Linear interpolation between values $A$ and $B$ can be defined as:
$f(x) = A(1-x)+Bx$
Bilinear interpolation between values $A,B,C,D$ is defined as:
$f(x,y) = g(x)(1-y) + h(x)y$
where
$g(x) = A(1-x)+Bx$
and
$h(x) = C(1-x)+Dx$
So, bilinear interpolation can be described more compactly like this:
$f(x,y) = (A(1-x)+Bx)(1-y) + (C(1-x)+Dx)y$
You can continue the pattern for trilinear interpolation and higher.
Is there a formula to describe $N$-Dimensional linear interpolation in this manner?
On
Yes. You have data at the corners of an $N$ dimensional hypercube. If you name your points with subscripts in binary and your variables with numbers from $0$ to $N-1$ it becomes easy to see.
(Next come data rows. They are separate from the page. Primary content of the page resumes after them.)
Calculated properties

r2SCAN run on GeSb2Se4 (R-3m) (remark: without LO-TO splitting) finished: highest Γ-point phonon frequency = 208 cm-1
PBEsol run on NbO2F (P-6m2) (remark: without LO-TO splitting) finished: highest Γ-point phonon frequency = 873 cm-1
r2SCAN run on actinium bismuth niobium oxide (AcBiNb₂O₈) (#5) (remark: without LO-TO splitting) finished: highest Γ-point phonon frequency = 766 cm-1
r2SCAN+rVV10 run on cotunnite-type SnCl2 (Pnma) (remark: without LO-TO splitting) finished: highest Γ-point phonon frequency = 254 cm-1
r2SCAN+rVV10 run on Rb2MgGeCl6 (R-3) (remark: without LO-TO splitting) finished: highest Γ-point phonon frequency = 287 cm-1
r2SCAN run on SSb₂Se₂ (#166) (remark: without LO-TO splitting) finished: highest Γ-point phonon frequency = 226 cm-1
r2SCAN run on CdGeMgSe₄ (#62) (remark: without LO-TO splitting) finished: highest Γ-point phonon frequency = 302 cm-1
HSE06 run on F₄H₁₀Mg₇ (#12) (remark: without LO-TO splitting) finished: highest Γ-point phonon frequency = 1251 cm-1
r2SCAN+rVV10 run on Na2PdS2 (Immm) (remark: without LO-TO splitting) finished: highest Γ-point phonon frequency = 333 cm-1
r2SCAN run on AgC₄N₃ (silver(I) tricyanomethanide) (#167) (remark: without LO-TO splitting) finished: highest Γ-point phonon frequency = 2248 cm-1
r2SCAN run on GeNaO₄Y (#62) (remark: without LO-TO splitting) finished: highest Γ-point phonon frequency = 839 cm-1
r2SCAN+rVV10 run on radium zirconium selenide (Ra₂ZrSe₄) (#55) (remark: without LO-TO splitting) finished: highest Γ-point phonon frequency = 250 cm-1
r2SCAN+rVV10 run on AgAsS₂ (#36) (remark: without LO-TO splitting) finished: highest Γ-point phonon frequency = 369 cm-1
r2SCAN run on TlC₄N₃ (thallium(I) tricyanomethanide) (#2) (remark: without LO-TO splitting) finished: highest Γ-point phonon frequency = 2286 cm-1
r2SCAN+rVV10 run on RbNaCuI3 (Cmcm) (remark: without LO-TO splitting) finished: highest Γ-point phonon frequency = 182 cm-1
r2SCAN+rVV10 run on CdGaS₄Sb (#82) (remark: without LO-TO splitting) finished: highest Γ-point phonon frequency = 353 cm-1
r2SCAN+rVV10 run on NaBP2O7 (Aem2) (remark: without LO-TO splitting) finished: highest Γ-point phonon frequency = 1312 cm-1
r2SCAN run on CaHNbO₄ (#4) (remark: without LO-TO splitting) finished: highest Γ-point phonon frequency = 3144 cm-1
r2SCAN+rVV10 run on PbGeS3 (Cc) (remark: without LO-TO splitting) finished: highest Γ-point phonon frequency = 434 cm-1
r2SCAN run on GeB2O5 (Pna21) (remark: without LO-TO splitting) finished: highest Γ-point phonon frequency = 1434 cm-1
r2SCAN run on LiDySiO4 (Pnma) (remark: without LO-TO splitting) finished: highest Γ-point phonon frequency = 1041 cm-1
r2SCAN+rVV10 run on calcium tin telluride (CaSnTe₂) (#166) (remark: without LO-TO splitting) finished: highest Γ-point phonon frequency = 186 cm-1
r2SCAN run on scandium tantalum oxide (ScTa₃O₆) (#182) (remark: without LO-TO splitting) finished: highest Γ-point phonon frequency = 682 cm-1
r2SCAN run on thallium strontium oxide (Tl₂SrO₂) (#164) (remark: without LO-TO splitting) finished: highest Γ-point phonon frequency = 426 cm-1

According to one-shot HSE06 on r2SCAN+rVV10 orbitals and geometries, a freestanding (100)-oriented antipolar Pbca HfO2 thin film with a thickness of 6 cation layers (1 oxygen per 26 Å² of each face exchanged for 2 fluorine apiece, indices for lattice parameters 10.0, 5.2 and 5.0 Å) (remark: this method missed its lab check; the k-mesh can miss a band edge) has an IE from the bulk valence band edge (two-face mean) of 9.97 eV. According to one-shot HSE06 on r2SCAN+rVV10 orbitals and geometries, a freestanding (100)-oriented antipolar Pbca ZrO2 thin film with a thickness of 6 cation layers (orientation given for a 10.1 × 5.3 × 5.1 Å bulk cell, each surface with 2 NH in place of 2 O per 27 Å²) (remark: this method missed its lab check; sensitive to the arrangement of H; the k-mesh can miss a band edge) has an IE from the bulk valence band edge (two-face mean) of 7.05 eV.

Compound  Symmetry  Method  Remark  Result
AlB2-type TaB2  P6/mmm  revTPSS  -  N(E) within ~0.4 eV of EF 0.319 states/eV per atom
PtLi  #187  PET-OMAD-S (machine-learned potential)  without LO-TO splitting  highest Γ-point phonon frequency 444 cm^-1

Simulation summary

Calculations on Na₄Mg₂Zn₂Sb₃As (Fmm2) with PET-OMAD-S (machine-learned potential) (remark: doubtful: the cell and its end members may not have kept one structure) yield an energy of mixing from Na2MgZnAs2 and Na2MgZnSb2 in the P-4m2 structure of 0.748 meV/atom.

## GaInNa2Ge4N8 (P1)
HSE06 results
calculated band gap: 2.88 eV

## Zn4PS2Br(010) slab (Pc)
r2SCAN results
ionization potential: 5.89 eV

## HgLi2Br4 (Fd-3m)
r²SCAN+rVV10 results
net moment: 0.00 μB per atom

## Y7RbTe20 (Cmcm)
PBEsol results
volume: 32.5 Å³ per atom

## Ni2Pt (P2/m)
r2SCAN results
energy of formation: -0.09 eV per atom

## Be3MgPo2Te2 (P-4m2), H_i center
r²SCAN+rVV10, against HSE06's band edges results
defect's donor level, below the conduction-band bottom: 1.98 eV
defect's acceptor level, above the valence-band top: 0.45 eV
defect's deepest level, from the nearer band edge: 0.45 eV
formation energy of interstitial H⁺ at the valence-band top: 1.40 eV

## ordered Mg0.75Cd0.25Se(010) slab (Pmn2_1), atoms: as cut, against: water
HSE06, as a correction to r²SCAN+rVV10 results
ionisation energy by HSE06: 5.82 eV
electron affinity by HSE06: 2.55 eV

## ErCsO2 (P6_3/mmc)
HSE06 results
remark: 4f levels left out
calculated least direct gap: 4.44 eV
calculated band gap with spin-orbit coupling: 4.13 eV

## HgLiNaSiS4(001) slab (I-4)
HSE06, as a correction to r²SCAN+rVV10 results
remark: from the mean of two faces 1.4 eV apart; about 0.5 eV more on a face of like energy
ionisation energy by HSE06 at the most stable face: 6.23 eV
electron affinity by HSE06: 2.96 eV

## Fe2O3 (iron sesquioxide) (C2/m)
r²SCAN+U results
density: 4.78 g/cm³
energy above competing phases: 45 meV/atom
experiment: Fe2O3 (hematite, R-3c): density = 5.26 g/cm³ (specific gravity)

## Al2Zn15Mg14Si29P60 (I-4)
LAK results
net moment: 0.00 μB per atom

## Ta10Se5S14 (R3)
r²SCAN+rVV10 results
remark: the magnetic order is undecided
net moment: 0.00 μB per atom

## Bi2La5O12 (C2/m)
r²SCAN+rVV10 results
elongation of the equilibrium shape: 1.2
flatness of the equilibrium shape: 1.13
share of the equilibrium shape on its main form of face: 23 %
mean surface energy of the equilibrium shape: 0.78 J/m²
formation energy of a 5 nm particle: -2.741 eV per atom
sphericity of the equilibrium shape: 0.93

## ordered SnSe0.75S1.25 (P3m1)
r²SCAN+rVV10 results
shear modulus: 21 GPa
Young's modulus: 53 GPa

## Cs3Bi2P3O12 (C2/c)
r2SCAN results
density: 5.52 g/cm³
energy above competing phases: 32 meV/atom
cohesive energy: 4.73 eV/atom

## Pd20Te7(01-12) slab (R-3)
r2SCAN results
remark: on (01−12), with the saddle 0.72 eV below the gas
barrier to splitting gaseous H2S in r2SCAN: 0.00 eV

For $N=3$ you would have $f(x_0,x_1,x_2)=A_{000}(1-x_0)(1-x_1)(1-x_2)+A_{001}x_0(1-x_1)(1-x_2)+A_{010}(1-x_0)x_1(1-x_2)\dots +A_{111}x_0x_1x_2$.
Everywhere the data point has a $0$ in the subscript corresponds to a term $(1-x_i)$ and everywhere the data point has a $1$ in the subscript you get a term $x_i$
Suppose you wish to perform an $n$-dimensional linear interpolation between a sequence of values labelled $$a(\underbrace{\pm 1,\ldots,\pm 1}_{n\text{ signs}})$$
Then the formula would be: $$ f(x_1,x_2,\ldots,x_n)=\sum_{\sigma_1,\sigma_2,\ldots,\sigma_n\in \{\pm 1\}}a(\sigma_1,\sigma_2,\ldots,\sigma_n)\prod_{i=1}^n\left.\begin{cases}x_i,& \sigma_i=1\\1-x_i,&\sigma_i=-1\end{cases}\right\}. $$ To prove this formula is correct, simply induct on $n$.